→ What is being asked: An exact reproduction of all entries is expected.

-*-

Relaxed structures: InAl3N4

Biaxial strain was applied to InAl3N4 in the (001) plane. Positive strain is tensile. Indices refer to the conventional cell of the ordered crystal (Pm). The atoms and the rest of the lattice relaxed, so that the only stress is the imposed one.

InAl3N4 (Pm), +1.5% biaxial strain in the (001) plane, relaxed in PBE (VASP):
{"group": "Pm", "cell": {"a": 5.312, "b": 3.269, "c": 5.577, "beta": 90.3}, "sites": [["Al", "1a", 0.4989, 0, 0.8261], ["Al", "1b", 0.0023, 0.5, 0.667], ["Al", "1b", 0.4949, 0.5, 0.3401], ["In", "1a", 0.9959, 0, 0.1653], ["N", "1a", 0.1329, 0, 0.8034], ["N", "1a", 0.5833, 0, 0.1667], ["N", "1b", 0.141, 0.5, 0.3618], ["N", "1b", 0.6308, 0.5, 0.6696]]}

InAl3N4 (Pm), +3% biaxial strain in the (001) plane, relaxed in PBE (VASP):
{"group": "Pm", "cell": {"a": 5.39, "b": 3.317, "c": 5.525, "beta": 90.3}, "sites": [["Al", "1a", 0.4983, 0, 0.8259], ["Al", "1b", 0.0028, 0.5, 0.6673], ["Al", "1b", 0.4937, 0.5, 0.3395], ["In", "1a", 0.994, 0, 0.1671], ["N", "1a", 0.1336, 0, 0.8016], ["N", "1a", 0.584, 0, 0.1688], ["N", "1b", 0.142, 0.5, 0.3589], ["N", "1b", 0.6316, 0.5, 0.6708]]}

InAl3N4 (Pm), +4.5% biaxial strain in the (001) plane, relaxed in PBE (VASP):
{"group": "Pm", "cell": {"a": 5.469, "b": 3.366, "c": 5.477, "beta": 90.3}, "sites": [["Al", "1a", 0.4979, 0, 0.8258], ["Al", "1b", 0.0035, 0.5, 0.6675], ["Al", "1b", 0.4927, 0.5, 0.339], ["In", "1a", 0.9924, 0, 0.1689], ["N", "1a", 0.134, 0, 0.7999], ["N", "1a", 0.5846, 0, 0.1708], ["N", "1b", 0.1429, 0.5, 0.3561], ["N", "1b", 0.632, 0.5, 0.6719]]}

InAl3N4 (Pm), +4.5% biaxial strain in the (001) plane, other dimensions held, relaxed in PBE (VASP):
{"group": "Pm", "cell": {"a": 5.469, "b": 3.366, "c": 5.631, "beta": 90.32}, "sites": [["Al", "1a", 0.4983, 0, 0.8266], ["Al", "1b", 0.0035, 0.5, 0.6663], ["Al", "1b", 0.4931, 0.5, 0.3397], ["In", "1a", 0.9956, 0, 0.1672], ["N", "1a", 0.133, 0, 0.8026], ["N", "1a", 0.5844, 0, 0.1682], ["N", "1b", 0.1415, 0.5, 0.3595], ["N", "1b", 0.6306, 0.5, 0.6697]]}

-*-

→ Completed exercise:
Relaxed structures: InAl3N4

Biaxial strain was applied to InAl3N4 in the (001) plane. Positive strain is tensile. Indices refer to the conventional cell of the ordered crystal (Pm). The atoms and the rest of the lattice relaxed, so that the only stress is the imposed one.

InAl3N4 (Pm), +1.5% biaxial strain in the (001) plane, relaxed in PBE (VASP):
{"group": "Pm", "cell": {"a": 5.312, "b": 3.269, "c": 5.577, "beta": 90.3}, "sites": [["Al", "1a", 0.4989, 0, 0.8261], ["Al", "1b", 0.0023, 0.5, 0.667], ["Al", "1b", 0.4949, 0.5, 0.3401], ["In", "1a", 0.9959, 0, 0.1653], ["N", "1a", 0.1329, 0, 0.8034], ["N", "1a", 0.5833, 0, 0.1667], ["N", "1b", 0.141, 0.5, 0.3618], ["N", "1b", 0.6308, 0.5, 0.6696]]}

InAl3N4 (Pm), +3% biaxial strain in the (001) plane, relaxed in PBE (VASP):
{"group": "Pm", "cell": {"a": 5.39, "b": 3.317, "c": 5.525, "beta": 90.3}, "sites": [["Al", "1a", 0.4983, 0, 0.8259], ["Al", "1b", 0.0028, 0.5, 0.6673], ["Al", "1b", 0.4937, 0.5, 0.3395], ["In", "1a", 0.994, 0, 0.1671], ["N", "1a", 0.1336, 0, 0.8016], ["N", "1a", 0.584, 0, 0.1688], ["N", "1b", 0.142, 0.5, 0.3589], ["N", "1b", 0.6316, 0.5, 0.6708]]}

InAl3N4 (Pm), +4.5% biaxial strain in the (001) plane, relaxed in PBE (VASP):
{"group": "Pm", "cell": {"a": 5.469, "b": 3.366, "c": 5.477, "beta": 90.3}, "sites": [["Al", "1a", 0.4979, 0, 0.8258], ["Al", "1b", 0.0035, 0.5, 0.6675], ["Al", "1b", 0.4927, 0.5, 0.339], ["In", "1a", 0.9924, 0, 0.1689], ["N", "1a", 0.134, 0, 0.7999], ["N", "1a", 0.5846, 0, 0.1708], ["N", "1b", 0.1429, 0.5, 0.3561], ["N", "1b", 0.632, 0.5, 0.6719]]}

InAl3N4 (Pm), +4.5% biaxial strain in the (001) plane, other dimensions held, relaxed in PBE (VASP):
{"group": "Pm", "cell": {"a": 5.469, "b": 3.366, "c": 5.631, "beta": 90.32}, "sites": [["Al", "1a", 0.4983, 0, 0.8266], ["Al", "1b", 0.0035, 0.5, 0.6663], ["Al", "1b", 0.4931, 0.5, 0.3397], ["In", "1a", 0.9956, 0, 0.1672], ["N", "1a", 0.133, 0, 0.8026], ["N", "1a", 0.5844, 0, 0.1682], ["N", "1b", 0.1415, 0.5, 0.3595], ["N", "1b", 0.6306, 0.5, 0.6697]]}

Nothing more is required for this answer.